To many people, program synthesis is the most exciting application area for AD in economic terms. The idea of presenting human-understandable task specifications to a computer system and receiving in return a program that is known to meet the specifications submitted is hard to fully appreciate, in terms of both the intellectual accomplishment represented and the economic impact such capability would have. Once achieved--and full realization of this dream is surely well in the future--all investment in AD will be repaid many times over. We note that this task is not isolated from other AD tasks, for work such as verification research moves forward the technology that program synthesis will (and does) exploit.

The output of a synthesis machine is no better than the quality of the specifications that are entered. Our earlier anecdote about the German network software makes clear the problem of assuring the correctness of specifications. Since developing specifications is formalizing the informal, there can be no formal proof of correctness issue here. One aspect to address is the design issue; human error will be minimized if the specification language is tailored to the task domain, particularly at the level of concept representation (``granularity''). The other major issue to address is tests of representation quality. Consistency of the specifications is one concern; this clearly uses AD technology. Another concern is semantic checks, meaning items from type checking to operational semantics for some constructs of the specification language. This research is under way, as examples cited earlier illustrate.

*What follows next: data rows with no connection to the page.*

amorphous Ge8Si9Sb5Se78 by ML-DFT-HSE06 (remark: a learned potential made the glass) → estimated band gap Eg excluding band-tail states 2.28 eV
amorphous As18Al30Te47Se5 by ML-DFT-HSE06 (remark: a learned potential made the glass) → estimated band gap Eg excluding band-tail states 1.87 eV
amorphous Ge54Sr46 oxynitride with 14% N by ML-DFT-HSE06 (remark: a learned potential made the glass) → estimated bandgap with tail states 3.89 eV
glassy As33Te57Se10 by ML-DFT-HSE06 (remark: a learned potential made the glass) → estimated band gap Eg excluding band-tail states 1.37 eV
glassy (SiO2)0.907(Sc2O3)0.093 by ML-DFT-HSE06 (remark: a learned potential made the glass) → estimated bandgap with tail states 5.84 eV
glassy Ge7Sb28Se65 by ML-DFT-HSE06 (remark: a learned potential made the glass) → estimated band gap Eg excluding band-tail states 1.87 eV
amorphous Y48Al25Si18Ta9 oxide by ML-DFT-HSE06 (remark: a learned potential made the glass) → estimated bandgap with tail states 5.33 eV
glassy Ge26Si16Se58 by ML-r²SCAN+D3 (remark: a learned potential made the glass) → estimated band gap Eg excluding band-tail states 1.86 eV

compound  symmetry  theory  remark  result
B2 S5 Sr2  P1  ML-DFT-HSE06  -  high-frequency dielectric constant 3.97
Si₀.₄₅Mg₀.₃₅Al₀.₂O₁.₅₅ glass  -  ML-DFT-r2SCAN  a learned potential made the glass  formation energy per atom -2.97 eV atom⁻¹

- Ba₃YTl (Pmc2₁, No. 26), (110) facet: ML-r2SCAN+rVV10 surface energy γ 0.50 J/m^2
- Ca₂F₅ (Ibam, No. 72), (010) facet: ML-r2SCAN+rVV10 ionization potential (IP) 8.86 eV
- LiCrTiS₄ (P4₁22, No. 91): ML-HSE estimated energy gap 1.53 eV
- hexagonal titanium(101̄1) contact to monoclinic arsenic telluride (001): ML-r2SCAN+rVV10 with HSE06 band edges (remark: this method failed a lab check) n-type barrier height 0.09 eV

compound; symmetry; method; direct absorption edge (α = 1 μm⁻¹) [eV]
Co6OF11; Amm2, orthorhombic; ML-r2SCAN+U shifted to the HSE06 gap; 2.56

Output of a DFT surrogate for real and hypothetical materials (not simulated directly).

We ran ML-DFT-r2SCAN on Zr8Ni21 [P2/m] and found that its compression modulus is 184 GPa.
When tetragonal VGa8Pt10 [P4/mmm] is calculated with ML-DFT-HSE06, the predicted bandgap energy is 0.0 eV.
We ran ML-DFT-r2SCAN on the (021) orthorhombic La2Al2In surface [Cmcm] and found that its work function φ is 3.0 eV.
When Ti2Ga3 on top of 3C-SiC (110) is calculated with ML-r²SCAN with HSE06 band edges (remark: this method failed a lab check), the n-type Schottky barrier is 0.4 eV.
We ran ML-DFT-r2SCAN on tetragonal ordered SrY4Ni2As1.5P3.5 [P-4m2] and found that its predicted bandgap energy is 0.0 eV.
We ran ML-r²SCAN+rVV10 on Na2AlGa3SiTe9 [I-4] and found that its effective mass of holes is 0.9 m_e.
When ZrSi on top of CdSe (10-10) is calculated with ML-DFT-r2SCAN, the interface energy is 0.1 J/m².
We ran ML-DFT-r2SCAN on Nb in dilute solid solution in 3C-Ag and found that its E_sol relative to the pure solute element is 1.8 eV.
When Al_i migration in cubic ordered Al0.875Ga0.125P [F-43m] (ion charge: 3, path: the easiest) is calculated with ML-r²SCAN+rVV10 on a learned potential's paths, the diffusion energy barrier is 1.4 eV.
When TiN (001) deposited on Si2N2O (110) (sinoite structure) is calculated with ML-r²SCAN+rVV10 with HSE06 band edges, the n-type Schottky barrier is 3.7 eV.
When tetragonal Y8SiZn2 [I4mm] is calculated with ML-DFT-r2SCAN, the shear elastic modulus is 28 GPa.
When Si0.09375Ge0.90625/Zn0.3125Cd0.625Mg0.0625S on InP(001) is calculated with ML-HSE06 with spin–orbit coupling (remark: this method failed a lab check), the barrier height for electrons going from Si0.09375Ge0.90625 to Zn0.3125Cd0.625Mg0.0625S is 0.0 eV.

Values estimated by a neural network for real and hypothetical materials

ML-r²SCAN+rVV10 run on strontium-antimony-selenium glass (20 at.% Sr, 19 at.% Sb and 61 at.% Se) (remark: a learned potential made the glass) finished: density (d) = 4.95 g/cm3
ML-r²SCAN+rVV10 run on Pm-3m Sc3InN(100) on C2/m NbSb2(001) (remark: this method failed a lab check) finished: work per unit area to separate the interface into two free surfaces = 2.81 J/m^2
ML-DFT-r2SCAN run on Ta₂₆.₉Sr₄.₅Mg₃.₁O₄₆.₅N₁₉ glass (remark: a learned potential made the glass) finished: predicted bandgap with tail states = 2.70 eV
ML-r²SCAN+rVV10 with HSE06 band edges run on cubic Laves phase PrPt₂(100)/tetragonal Cu₂CdGeSe₄(001) interface (remark: this method failed a lab check; 4f levels left out) finished: n-type SBH = 0.27 eV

Machine-learning estimates for materials that may not exist (not first-principles results):

Calculations on monoclinic RhTaO4 (P2/c) with ML-HSE06, of the electrons alone, at long wavelengths yield a refractive index of 2.47.

With ML-HSE06, we obtain for ZrV2O5 (Pmc21) a refractive index of 2.29.

With ML-r²SCAN, we obtain for rhombohedral Cs2RbAlF6 (R-3m) a refractive index of 1.460.

Calculations on BiGaIn2S6 (C2/c) with ML-HSE06 yield a refractive index of 2.54.

With ML-r²SCAN, we obtain for orthorhombic Mg2SbN3 (Cmc21) a refractive index of 2.23.

Calculations on SrBe(CN2)2 (I4/mcm) with ML-r2SCANh, of the electrons alone, at long wavelengths yield a refractive index of 1.81.

Calculations on hexagonal La3AsTe3 (P63/mmc) with ML-HSE06 yield a refractive index of 3.04.

With ML-HSE06, we obtain for orthorhombic cadmium tetraphosphide (C2221) a refractive index of 3.32.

1. MgCO3·3H2O nesquehonite: ML-r²SCAN+rVV10 mean electron effective mass 0.60 electron masses
2. InZnKBr4 (P21/m): ML-r²SCAN+rVV10 mean electron effective mass 0.77 electron masses
3. Hg2AgAsO4 (Pbam): ML-r²SCAN, without spin-orbit coupling, over all directions mean electron effective mass 0.38 electron masses
4. Mo3Sc2MgO9 (P-1): ML-DFT (r2SCAN) mean electron effective mass 9.6 electron masses
5. MgAg2Br4 (P1): ML-r²SCAN+U+rVV10 mean electron effective mass 0.33 electron masses
6. RbFe2Cl6 (C2/m): ML-r²SCAN+U+rVV10 mean electron effective mass 20.2 electron masses
7. Zn2Ag3KCl8 (P21/m): ML-DFT (r2SCAN) mean electron effective mass 0.42 electron masses
8. CdSb (Pbca): ML-r²SCAN+rVV10 mean electron effective mass 0.162 electron masses
9. V2MnAg2BaO8 (P-3): ML-r²SCAN+U mean electron effective mass 3.3 electron masses
10. Lu5B9O21 (P2/c): ML-DFT (r2SCAN) mean electron effective mass 1.47 electron masses
11. AlNS2Cl6 (P21/m): ML-r²SCAN+rVV10 mean electron effective mass 7.6 electron masses
12. Cs6Ni3Br8Cl4 (Cmmm): ML-r²SCAN+U+rVV10 mean electron effective mass 10.7 electron masses
13. BeSrBa2O4 (P21/c): ML-r²SCAN+rVV10 mean electron effective mass 0.86 electron masses
14. C10H22Cl6Ga2S2 (P-1): ML-r²SCAN+rVV10 mean electron effective mass 1.63 electron masses
15. CsBaBi (P-62m): ML-r²SCAN+rVV10 mean electron effective mass 0.165 electron masses
16. Bi2Ag3Ce2LiTe8 (P-1): ML-DFT (r2SCAN) mean electron effective mass 0.68 electron masses
17. YAs15O24 (Pm): ML-DFT (r2SCAN) mean electron effective mass 1.99 electron masses
18. InNaCl3 (R3): ML-r²SCAN+rVV10 mean electron effective mass 1.92 electron masses
19. Li4LuMgP3 (R3m): ML-r²SCAN+rVV10 mean electron effective mass 0.45 electron masses
20. USr2Cs3S6 (C2/m): ML-r²SCAN+rVV10 mean electron effective mass 6.0 electron masses
21. Cr3TlGe2S8 (Cm): ML-DFT (r2SCAN) mean electron effective mass 2.14 electron masses
22. K2Pu3O14Te2 (P-1): ML-r²SCAN+U mean electron effective mass 10.7 electron masses
23. Ti2Na6O7 (P21/c): ML-DFT (r2SCAN) mean electron effective mass 0.61 electron masses
24. RuTi11K12S30 (P1): ML-r²SCAN+rVV10 mean electron effective mass 8.3 electron masses
25. Cd2Zn20Mn3S15O10 (C2): ML-DFT (r2SCAN) mean electron effective mass 0.243 electron masses
26. Ba3In2As4O16 (P21/c): ML-DFT (r2SCAN) mean electron effective mass 0.44 electron masses
27. PbNiCr2O8 (C2/m): ML-r²SCAN+U mean electron effective mass 2.64 electron masses
28. Sn4Na4Br3Cl9 (C2/m): ML-r²SCAN+rVV10 mean electron effective mass 0.60 electron masses
29. V2LiO5 (P-1): ML-DFT (r2SCAN) mean electron effective mass 5.4 electron masses
30. Ag2Ba2Se3 (C2/m): ML-r²SCAN+rVV10 mean electron effective mass 0.265 electron masses
31. Ir3InNa4S8 (P42/n): ML-DFT (r2SCAN) mean electron effective mass 0.77 electron masses
32. HgMgK2F6 (Fm-3m): ML-DFT (r2SCAN) mean electron effective mass 0.66 electron masses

## 54.9SnO2-14.3Ga2O3-21.7ZnO-9.1SiO2 glass (mol%)
ML-r2SCAN+rVV10 results
remark: a learned potential made the glass
E_form: -1.88 eV atom⁻¹

## 65HfO2-20SiO2-15ZrO2 glass (mol%)
ML-r2SCAN+rVV10 results
remark: a learned potential made the glass
E_form: -3.56 eV atom⁻¹

## 54.2HfO2-20.5Al2O3-25.3SrO glass (mol%)
ML-r2SCAN+rVV10 results
remark: a learned potential made the glass
E_form: -3.51 eV atom⁻¹

## glassy Ni91La9 (ρ = 3.218 g/cm³)
ML-r2SCAN+rVV10 results
remark: a learned potential made the glass
E_form: 0.26 eV atom⁻¹

## amorphous Hf57H20C19N4 at 1.908 g/cm³
ML-r2SCAN+rVV10 results
remark: a learned potential made the glass
E_form: -0.58 eV atom⁻¹

## As43Ge11Se46 glass
ML-r2SCAN+rVV10 results
remark: a learned potential made the glass
E_form: -0.04 eV atom⁻¹

## 64.1MgO-25.4CaO-10.5P2O5 glass (mol%)
ML-r2SCAN+rVV10 results
remark: a learned potential made the glass
E_form: -2.99 eV atom⁻¹

## Sb50As7Te43 glass
ML-r2SCAN+rVV10 results
remark: a learned potential made the glass
E_form: 0.05 eV atom⁻¹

Neural-network predictions for possibly hypothetical materials (not calculations)

| formula | space group | method | m_h* (ab plane) [mₑ] |
|---|---|---|---|
| Cd₂IBrF₂ | P4mm, no. 99 | ML-r²SCAN+rVV10 | 0.78 |
| InBa₂SrSe₄Cl | I4/mcm, no. 140 | ML-r²SCAN+rVV10 | 1.15 |
| Y₈Mg₃Ti₂Cr₃O₂₄ | P3̄m1, no. 164 | ML-r²SCAN | 11.3 |
| CoSb₂O₄ | P4₂/m, no. 84 | ML-r²SCAN+U | 7.1 |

We address the future prospects of program synthesis in general by first commenting further on the KIDS project of D. Smith at Kestrel Institute. The KIDS program, together with the associated research effort, is a sophisticated example of the constrained program synthesis concept. Inference is used in a major way, but under the control of design tactics (plans) that are custom-built to the algorithm and problem classes within which the problem of interest falls. Problems are formally specified by giving information that includes an input domain and a notion of what constitutes a problem solution. This problem theory is fitted to an algorithm class. (Actually an algorithm theory extends the problem theory in the sense of adding appropriate logical structure including axioms about the algorithm class. This corresponds to constructing an interpretation between theories.) For example, there is the problem reduction algorithm theory that includes divide-and-conquer and dynamic programming algorithm theories in hierarchical fashion. The divide-and-conquer algorithm theory, when coupled with a problem specification for sorting integers, provides the structure to yield a quicksort algorithm. For an actual program this is all fit to a program theory that introduces the control and programming language chosen. The design tactics that control the inferencing are carefully tailored to the theories as they are developed. For example, the divide-and-conquer tactic will effectively produce a specific divide-and-conquer algorithm that is a model of the general divide-and-conquer theory. The design tactics have a constructive aspect that first allows a user to select standard components for parts of an algorithm and then has the inference system deductively solve for the remaining components by using the axioms of the algorithm theory.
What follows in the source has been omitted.